Why is this the case? First of all, you need to know that in crypto mining there are various ways in which the miner is rewarded or paid for using a mining pool (see also our FAQ).

(1) With solo mining, the miner only receives a reward if he himself actually finds a block of the coin he mines; otherwise there is no reward at all.

(2) In “normal” pool mining, the miner tries to find a block together with the other miners in the pool. However, if a block is found, the respective miner is not entitled to the reward alone, but shares it with the other miners in the pool. There are various methods for distributing the proceeds from the block find. The most important one are “payment per share” (PPS) and “payment per last n shares” (PPLNS). Ultimately, these methods are based on the fact that the miner is rewarded depending on his (average) work input for the block discovery (measured by his hashrate and mining time). The principle of “work must be rewarded” still applies here. With normal pool mining, the miner therefore receives a secure reward for his work as part of the work of the entire pool, whereas solo mining is more risky venture where it is uncertain whether the miner will receive a reward for his mining at all. But when he finds a block, the solo miner gets the entire reward for finding it.

When mining with the PPS and PPLNS payment method, the principle <work must be worthwhile> still applies.

However, the downside of PPS/PPLNS payment is that it is only worthwhile if the payment from the pool for the work input is higher than the costs of the work input provided. As with any other economic activity, the miner must carry out “due diligence” and check whether his “mining company” will make a profit at all. And if so, how high it is. This is done by comparing the costs that the miner has to incur to provide a certain hashrate in a certain period of time with the income that he then receives from the mining pool for this work input. 

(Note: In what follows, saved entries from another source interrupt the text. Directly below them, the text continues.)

| Compound | Symmetry | System | Functional | Remark | Result |
|---|---|---|---|---|---|
| melt-quenched amorphous ZrTiLaOx (Zr:Ti:La = 66:22:12) | - | - | ML-r2SCAN+rVV10 | a learned potential made the glass | formation energy -3.6 eV per atom |
| a-Ni–Co–Al–P (62 at.% Ni, 21 at.% Co, 13 at.% Al and 4 at.% P) | - | - | ML-r²SCAN | a learned potential made the glass | ρ 8.0 g/cm3 |
| Co₃PdC₄ | Immm, #71 | (0 0 1) face | an ML model of the study of adsorption in HSE06+D4 (starting from r2SCAN's structures) | - | ΔE_ads of H (HSE06-D4) -0.5 eV |
| InAs₀.₃₇₅P₀.₆₂₅/Zn₀.₁₂₅Cd₀.₆₈₇₅Mg₀.₁₈₇₅Se interface, coherently strained to (001)-oriented InP | - | - | ML-HSE06+SOC | this method failed a lab check | valence-band offset (first layer minus the second layer) 0.7 eV |
| KTlCeBr6 | P42nm | (110) surface | ML-r2SCAN+rVV10 | - | E_surf 0.2 J/m^2 |
| Ca₃Ni₂Ge₃ | Cmcm, #63 | (1 1 1) face | an ML model of the study of adsorption in HSE06 (starting from r2SCAN's structures) | - | energy of oxygen adsorption with the Heyd–Scuseria–Ernzerhof (HSE06) functional -1.1 eV |
| Ti₆AuBi | Amm2, #38 | - | ML-r²SCAN | - | ΔHf -0.2 eV per atom |
| film of V (110) on FeSi-type CoSi (110) | - | - | ML-r2SCAN+rVV10 | this method failed a lab check | work of separation W_sep 4.5 J/m^2 |
| Sr8Ag4Se10S5 | I4/m | (210) surface | ML-r2SCAN+rVV10 | - | E_surf 0.6 J/m^2 |
| Li₂Sn₂Ge₁₅ | R3̄m, #166 | - | ML-r²SCAN | - | rigidity modulus 46 GPa |
| melt-quenched amorphous Zn–Sb–Te (15 at.% Zn, 19 at.% Sb and 66 at.% Te) | - | - | ML-r²SCAN | a learned potential made the glass | static dielectric constant 34 |
| Ca4TeSe3 | C2/m | - | ML-r2SCAN+rVV10 | - | bulk modulus B0 50 GPa |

 (a) If the miner has one or more crypto mining devices (ASIC), he can calculate his own costs by taking the power consumption of his ASIC miner and multiplying it by the electricity costs incurred. For example, a Bitmain Antminer S19j Pro 104 TH has a power consumption of 3068 W. With electricity costs of 0.08 USD/KWh, this results in costs of 5.9 USD per day. At the current Bitcoin price (18.01.2025: 103600 USD), the S19j Pro with a hashrate of 104 TH/s achieves a daily Bitcoin yield of 6.2 USD. If the costs of the electricity are deducted from this, this results in a profit of USD 0.3 per day. The profit may vary slightly due to the profit share charged by the mining pool itself and a variance in the average hash rate actually achieved by the miner. A list of the costs, yield and profit of various miners can be conveniently accessed here, whereby the electricity costs themselves can be entered.

With electricity costs of USD 0.08/KWh, an Antminer S19j Pro 104 TH currently (18.01.2025) generates a profit of USD 0.3 per day.

If the calculation shows that the electricity costs exceed the yield of mined bitcoins, the mining project is not profitable for the day in question, at least if the miner sells the mined bitcoins immediately after transferring them to their crypto wallet. If he does not do this and collects the proceeds in his wallet, he can (only) make a profit if he sells at a later point in time when a higher selling price can be achieved due to a price increase.

Anyone who cannot make a profit from normal pool mining because their own costs are too high must either wait for higher selling prices or leave it alone.

(b) With cloud mining, you know immediately how much money you will have to pay to acquire the hash power for the respective mining period before purchasing a specific hash power. You can then use a mining profit calculator to work out the extent to which mining is worthwhile if you want to carry out normal pool mining. You can find such calculators here and here, for example (enter the cloud mining hashrate for the 24-hour period and the minimum value of 1 W as the power consumption, as the price of electricity is already included in the price of mining. You can also enter 1 USD for the machine price).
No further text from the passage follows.